Input: arr[] = {1, 3, 6}, x = 3
Output: 0
New array is [3, 3, 3] or [4, 4, 4].

Input: arr[] = {0, 10}, x = 2
Output: 6
New array is [2, 8] i.e add 2 to a[0] and subtract -2 from a[1].

Approach: Let A be the original array. Towards trying to minimize max(A) – min(A), let’s try to minimize max(A) and maximize min(A) separately.

The smallest possible value of max(A) is max(A) – K, as the value max(A) cannot go lower. Similarly, the largest possible value of min(A) is min(A) + K. So the quantity max(A) – min(A) is at least ans = (max(A) – K) – (min(A) + K).

We can attain this value, by the following modifications 

  • If A[i] <= min(A) + K, then A[i] = min(A) + K
  • Else, if A[i] >= max(A) – K, then A[i] = max(A) – K

If ans < 0, the best answer we could have is ans = 0, also using the same modification. 

Below is the implementation of above approach. 

C++

// C++ program to find the minimum difference.
#include <bits/stdc++.h>
using namespace std;
 
// Function to return required minimum difference
int minDiff(int n, int x, int A[])
{
    int mn = A[0], mx = A[0];
 
    // finding minimum and maximum values
    for (int i = 0; i < n; ++i) {
        mn = min(mn, A[i]);
        mx = max(mx, A[i]);
    }
 
    // returning minimum possible difference
    return max(0, mx - mn - 2 * x);
}
 
// Driver program
int main()
{
 
    int n = 3, x = 3;
    int A[] = { 1, 3, 6 };
 
    // function to return the answer
    cout << minDiff(n, x, A);
 
    return 0;
}

                    

Java

// Java program to find the minimum difference.
 
import java.util.*;
class GFG
{
     
    // Function to return required minimum difference
    static int minDiff(int n, int x, int A[])
    {
        int mn = A[0], mx = A[0];
     
        // finding minimum and maximum values
        for (int i = 0; i < n; ++i) {
            mn = Math.min(mn, A[i]);
            mx = Math.max(mx, A[i]);
        }
     
        // returning minimum possible difference
        return Math.max(0, mx - mn - 2 * x);
    }
     
    // Driver program
    public static void main(String []args)

YOUR GOAL: In the text on finding the minimum difference in an array, what output is given for the input arr[] = {0, 10}, x = 2?

PROVIDED DATA:
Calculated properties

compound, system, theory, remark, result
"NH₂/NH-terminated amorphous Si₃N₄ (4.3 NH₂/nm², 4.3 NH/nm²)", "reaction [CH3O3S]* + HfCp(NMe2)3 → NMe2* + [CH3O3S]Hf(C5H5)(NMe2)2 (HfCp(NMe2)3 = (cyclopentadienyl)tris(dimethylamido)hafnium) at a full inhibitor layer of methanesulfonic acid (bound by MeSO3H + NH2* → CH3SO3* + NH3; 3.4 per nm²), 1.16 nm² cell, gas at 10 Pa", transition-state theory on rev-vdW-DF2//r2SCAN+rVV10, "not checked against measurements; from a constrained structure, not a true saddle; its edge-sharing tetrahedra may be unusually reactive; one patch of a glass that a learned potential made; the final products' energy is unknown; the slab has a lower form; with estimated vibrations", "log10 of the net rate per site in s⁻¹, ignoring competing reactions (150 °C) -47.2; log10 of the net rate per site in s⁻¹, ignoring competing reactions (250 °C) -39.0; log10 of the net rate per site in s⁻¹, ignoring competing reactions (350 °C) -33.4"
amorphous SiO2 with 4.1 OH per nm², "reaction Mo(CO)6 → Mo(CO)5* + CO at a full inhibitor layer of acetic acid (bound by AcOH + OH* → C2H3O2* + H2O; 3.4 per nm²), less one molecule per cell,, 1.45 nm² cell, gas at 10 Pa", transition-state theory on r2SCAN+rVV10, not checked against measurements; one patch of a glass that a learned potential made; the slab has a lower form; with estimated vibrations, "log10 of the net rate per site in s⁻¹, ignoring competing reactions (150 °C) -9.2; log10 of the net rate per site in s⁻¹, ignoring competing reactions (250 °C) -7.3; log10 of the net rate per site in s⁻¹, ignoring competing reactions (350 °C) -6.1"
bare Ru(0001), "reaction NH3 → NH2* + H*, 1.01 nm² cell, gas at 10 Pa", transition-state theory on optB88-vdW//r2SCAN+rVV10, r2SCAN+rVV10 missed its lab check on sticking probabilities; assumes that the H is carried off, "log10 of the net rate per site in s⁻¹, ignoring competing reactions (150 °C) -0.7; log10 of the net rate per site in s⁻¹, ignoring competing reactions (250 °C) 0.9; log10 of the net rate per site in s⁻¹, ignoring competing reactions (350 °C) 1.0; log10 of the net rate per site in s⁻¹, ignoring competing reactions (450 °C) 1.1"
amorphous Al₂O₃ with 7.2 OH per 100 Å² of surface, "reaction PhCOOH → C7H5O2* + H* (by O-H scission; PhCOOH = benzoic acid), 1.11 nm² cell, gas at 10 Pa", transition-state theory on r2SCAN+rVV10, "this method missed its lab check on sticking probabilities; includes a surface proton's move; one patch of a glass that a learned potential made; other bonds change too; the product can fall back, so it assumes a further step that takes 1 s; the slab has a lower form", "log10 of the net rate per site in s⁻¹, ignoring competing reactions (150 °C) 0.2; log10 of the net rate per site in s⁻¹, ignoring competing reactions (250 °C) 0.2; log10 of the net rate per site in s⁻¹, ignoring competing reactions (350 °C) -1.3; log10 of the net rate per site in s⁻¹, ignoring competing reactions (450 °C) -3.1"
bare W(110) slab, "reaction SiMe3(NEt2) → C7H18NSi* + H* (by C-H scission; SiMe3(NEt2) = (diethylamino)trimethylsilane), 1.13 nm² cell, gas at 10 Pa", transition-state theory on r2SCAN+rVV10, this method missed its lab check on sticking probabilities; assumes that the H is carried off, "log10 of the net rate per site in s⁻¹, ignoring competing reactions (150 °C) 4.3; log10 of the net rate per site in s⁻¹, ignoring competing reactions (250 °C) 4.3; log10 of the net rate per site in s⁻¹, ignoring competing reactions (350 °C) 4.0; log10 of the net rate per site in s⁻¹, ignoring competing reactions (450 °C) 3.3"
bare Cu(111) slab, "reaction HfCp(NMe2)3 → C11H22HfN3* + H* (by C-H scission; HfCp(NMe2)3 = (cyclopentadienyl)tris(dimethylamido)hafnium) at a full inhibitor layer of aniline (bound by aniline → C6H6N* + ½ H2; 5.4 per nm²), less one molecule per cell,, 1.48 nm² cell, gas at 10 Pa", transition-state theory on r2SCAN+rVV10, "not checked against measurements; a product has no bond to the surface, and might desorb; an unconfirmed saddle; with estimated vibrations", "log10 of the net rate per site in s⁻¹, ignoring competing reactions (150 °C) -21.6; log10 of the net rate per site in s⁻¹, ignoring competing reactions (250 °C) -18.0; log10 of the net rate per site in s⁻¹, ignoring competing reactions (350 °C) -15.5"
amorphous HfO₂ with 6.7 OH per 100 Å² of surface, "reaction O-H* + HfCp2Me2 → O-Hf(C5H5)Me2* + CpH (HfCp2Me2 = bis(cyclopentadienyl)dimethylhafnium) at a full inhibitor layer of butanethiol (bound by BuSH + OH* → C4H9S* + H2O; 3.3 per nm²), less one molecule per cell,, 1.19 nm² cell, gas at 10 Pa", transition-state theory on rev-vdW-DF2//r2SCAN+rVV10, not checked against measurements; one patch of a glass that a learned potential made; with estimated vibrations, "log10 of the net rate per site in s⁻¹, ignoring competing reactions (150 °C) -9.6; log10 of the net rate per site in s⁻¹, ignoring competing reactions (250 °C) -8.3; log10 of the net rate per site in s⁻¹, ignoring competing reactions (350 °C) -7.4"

* * *

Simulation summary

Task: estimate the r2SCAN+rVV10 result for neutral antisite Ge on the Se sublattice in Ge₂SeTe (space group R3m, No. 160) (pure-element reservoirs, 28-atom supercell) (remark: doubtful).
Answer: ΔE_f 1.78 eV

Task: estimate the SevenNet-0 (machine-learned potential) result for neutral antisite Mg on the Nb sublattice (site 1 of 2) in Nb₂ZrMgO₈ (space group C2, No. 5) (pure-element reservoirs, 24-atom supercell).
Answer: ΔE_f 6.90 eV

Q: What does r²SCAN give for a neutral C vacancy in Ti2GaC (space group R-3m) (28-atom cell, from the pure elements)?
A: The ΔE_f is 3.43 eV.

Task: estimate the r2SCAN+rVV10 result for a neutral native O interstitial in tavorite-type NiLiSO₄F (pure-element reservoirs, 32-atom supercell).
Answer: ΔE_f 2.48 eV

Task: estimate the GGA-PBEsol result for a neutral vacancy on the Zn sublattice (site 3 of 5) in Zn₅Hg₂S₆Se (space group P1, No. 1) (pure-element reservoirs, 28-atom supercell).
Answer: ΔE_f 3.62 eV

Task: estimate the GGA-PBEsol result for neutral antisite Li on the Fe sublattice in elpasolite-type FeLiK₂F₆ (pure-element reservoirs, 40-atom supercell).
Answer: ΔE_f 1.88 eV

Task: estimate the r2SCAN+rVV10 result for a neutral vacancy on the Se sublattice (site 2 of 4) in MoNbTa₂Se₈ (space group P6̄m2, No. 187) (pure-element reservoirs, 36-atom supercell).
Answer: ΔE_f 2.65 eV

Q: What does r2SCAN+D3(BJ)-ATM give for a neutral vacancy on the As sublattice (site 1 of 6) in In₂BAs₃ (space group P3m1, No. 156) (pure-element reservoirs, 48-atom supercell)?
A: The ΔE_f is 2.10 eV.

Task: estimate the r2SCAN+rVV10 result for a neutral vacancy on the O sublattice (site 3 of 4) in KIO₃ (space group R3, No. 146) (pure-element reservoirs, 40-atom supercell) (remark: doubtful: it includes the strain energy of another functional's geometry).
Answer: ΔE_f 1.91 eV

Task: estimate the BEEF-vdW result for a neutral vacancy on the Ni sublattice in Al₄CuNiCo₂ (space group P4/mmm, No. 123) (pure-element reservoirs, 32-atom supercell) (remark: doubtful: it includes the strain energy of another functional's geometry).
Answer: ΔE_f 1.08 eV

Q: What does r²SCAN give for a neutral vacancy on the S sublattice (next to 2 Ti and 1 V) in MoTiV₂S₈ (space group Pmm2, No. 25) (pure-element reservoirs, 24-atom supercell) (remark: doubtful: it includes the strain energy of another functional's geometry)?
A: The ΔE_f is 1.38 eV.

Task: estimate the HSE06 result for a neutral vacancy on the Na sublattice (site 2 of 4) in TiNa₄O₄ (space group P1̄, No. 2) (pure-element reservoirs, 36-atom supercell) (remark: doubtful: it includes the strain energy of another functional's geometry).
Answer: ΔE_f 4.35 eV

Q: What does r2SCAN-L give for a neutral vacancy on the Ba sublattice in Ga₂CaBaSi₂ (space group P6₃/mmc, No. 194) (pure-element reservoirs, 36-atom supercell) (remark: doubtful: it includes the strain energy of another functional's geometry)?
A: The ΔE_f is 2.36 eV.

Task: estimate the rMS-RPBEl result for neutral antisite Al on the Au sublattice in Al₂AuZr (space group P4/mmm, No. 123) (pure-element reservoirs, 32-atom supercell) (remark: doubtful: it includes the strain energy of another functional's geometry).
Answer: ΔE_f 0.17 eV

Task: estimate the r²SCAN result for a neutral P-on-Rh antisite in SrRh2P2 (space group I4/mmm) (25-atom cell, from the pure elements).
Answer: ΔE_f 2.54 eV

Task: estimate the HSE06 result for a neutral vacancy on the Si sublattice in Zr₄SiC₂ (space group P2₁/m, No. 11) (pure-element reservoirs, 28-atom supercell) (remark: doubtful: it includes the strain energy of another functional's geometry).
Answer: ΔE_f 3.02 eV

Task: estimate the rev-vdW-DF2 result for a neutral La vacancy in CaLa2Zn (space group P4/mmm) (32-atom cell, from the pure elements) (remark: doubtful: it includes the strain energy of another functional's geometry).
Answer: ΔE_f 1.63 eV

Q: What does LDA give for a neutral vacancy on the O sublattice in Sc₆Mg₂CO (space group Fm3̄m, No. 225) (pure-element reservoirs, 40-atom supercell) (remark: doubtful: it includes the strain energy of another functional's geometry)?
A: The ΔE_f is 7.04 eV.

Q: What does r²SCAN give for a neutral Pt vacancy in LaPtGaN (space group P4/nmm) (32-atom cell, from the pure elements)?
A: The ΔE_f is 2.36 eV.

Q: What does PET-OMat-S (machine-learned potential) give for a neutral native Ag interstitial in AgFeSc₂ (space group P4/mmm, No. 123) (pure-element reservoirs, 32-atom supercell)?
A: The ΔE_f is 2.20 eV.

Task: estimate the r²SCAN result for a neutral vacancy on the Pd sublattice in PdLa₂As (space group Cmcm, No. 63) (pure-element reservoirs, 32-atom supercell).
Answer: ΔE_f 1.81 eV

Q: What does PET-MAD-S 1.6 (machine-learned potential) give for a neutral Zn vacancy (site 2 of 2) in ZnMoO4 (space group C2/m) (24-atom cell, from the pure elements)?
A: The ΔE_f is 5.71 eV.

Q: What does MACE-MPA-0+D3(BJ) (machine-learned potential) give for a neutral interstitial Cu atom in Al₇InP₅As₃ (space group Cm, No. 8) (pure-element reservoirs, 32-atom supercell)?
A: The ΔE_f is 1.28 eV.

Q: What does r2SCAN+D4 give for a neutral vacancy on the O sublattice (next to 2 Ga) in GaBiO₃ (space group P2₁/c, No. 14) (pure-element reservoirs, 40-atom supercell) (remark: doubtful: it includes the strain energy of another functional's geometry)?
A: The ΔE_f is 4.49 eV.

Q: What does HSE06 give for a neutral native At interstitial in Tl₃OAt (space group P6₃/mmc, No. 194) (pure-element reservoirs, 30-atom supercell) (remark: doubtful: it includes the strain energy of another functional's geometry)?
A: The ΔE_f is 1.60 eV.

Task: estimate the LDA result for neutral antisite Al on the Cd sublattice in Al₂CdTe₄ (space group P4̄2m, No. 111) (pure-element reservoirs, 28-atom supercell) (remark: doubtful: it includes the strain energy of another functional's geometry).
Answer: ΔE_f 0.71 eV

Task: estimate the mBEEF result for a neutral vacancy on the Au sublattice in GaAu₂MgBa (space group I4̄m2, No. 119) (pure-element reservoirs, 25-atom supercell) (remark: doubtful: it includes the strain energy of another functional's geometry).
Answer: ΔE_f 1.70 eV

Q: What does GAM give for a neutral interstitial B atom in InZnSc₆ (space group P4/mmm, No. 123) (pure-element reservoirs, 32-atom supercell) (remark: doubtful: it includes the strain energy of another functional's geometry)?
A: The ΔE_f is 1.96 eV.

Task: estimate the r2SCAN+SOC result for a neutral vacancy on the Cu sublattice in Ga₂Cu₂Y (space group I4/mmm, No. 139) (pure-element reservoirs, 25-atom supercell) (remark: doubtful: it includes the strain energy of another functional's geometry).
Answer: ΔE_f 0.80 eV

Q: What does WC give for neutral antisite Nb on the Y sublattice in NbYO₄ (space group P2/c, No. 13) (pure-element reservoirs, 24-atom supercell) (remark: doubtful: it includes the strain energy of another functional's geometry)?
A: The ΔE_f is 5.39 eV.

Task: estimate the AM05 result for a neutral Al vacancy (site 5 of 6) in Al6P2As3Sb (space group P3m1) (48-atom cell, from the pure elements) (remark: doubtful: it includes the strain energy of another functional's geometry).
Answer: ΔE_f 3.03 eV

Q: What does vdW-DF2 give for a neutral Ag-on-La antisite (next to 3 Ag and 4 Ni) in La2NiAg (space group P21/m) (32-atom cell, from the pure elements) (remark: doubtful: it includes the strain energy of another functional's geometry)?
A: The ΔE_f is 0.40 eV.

RESULT OF THE TASK: 6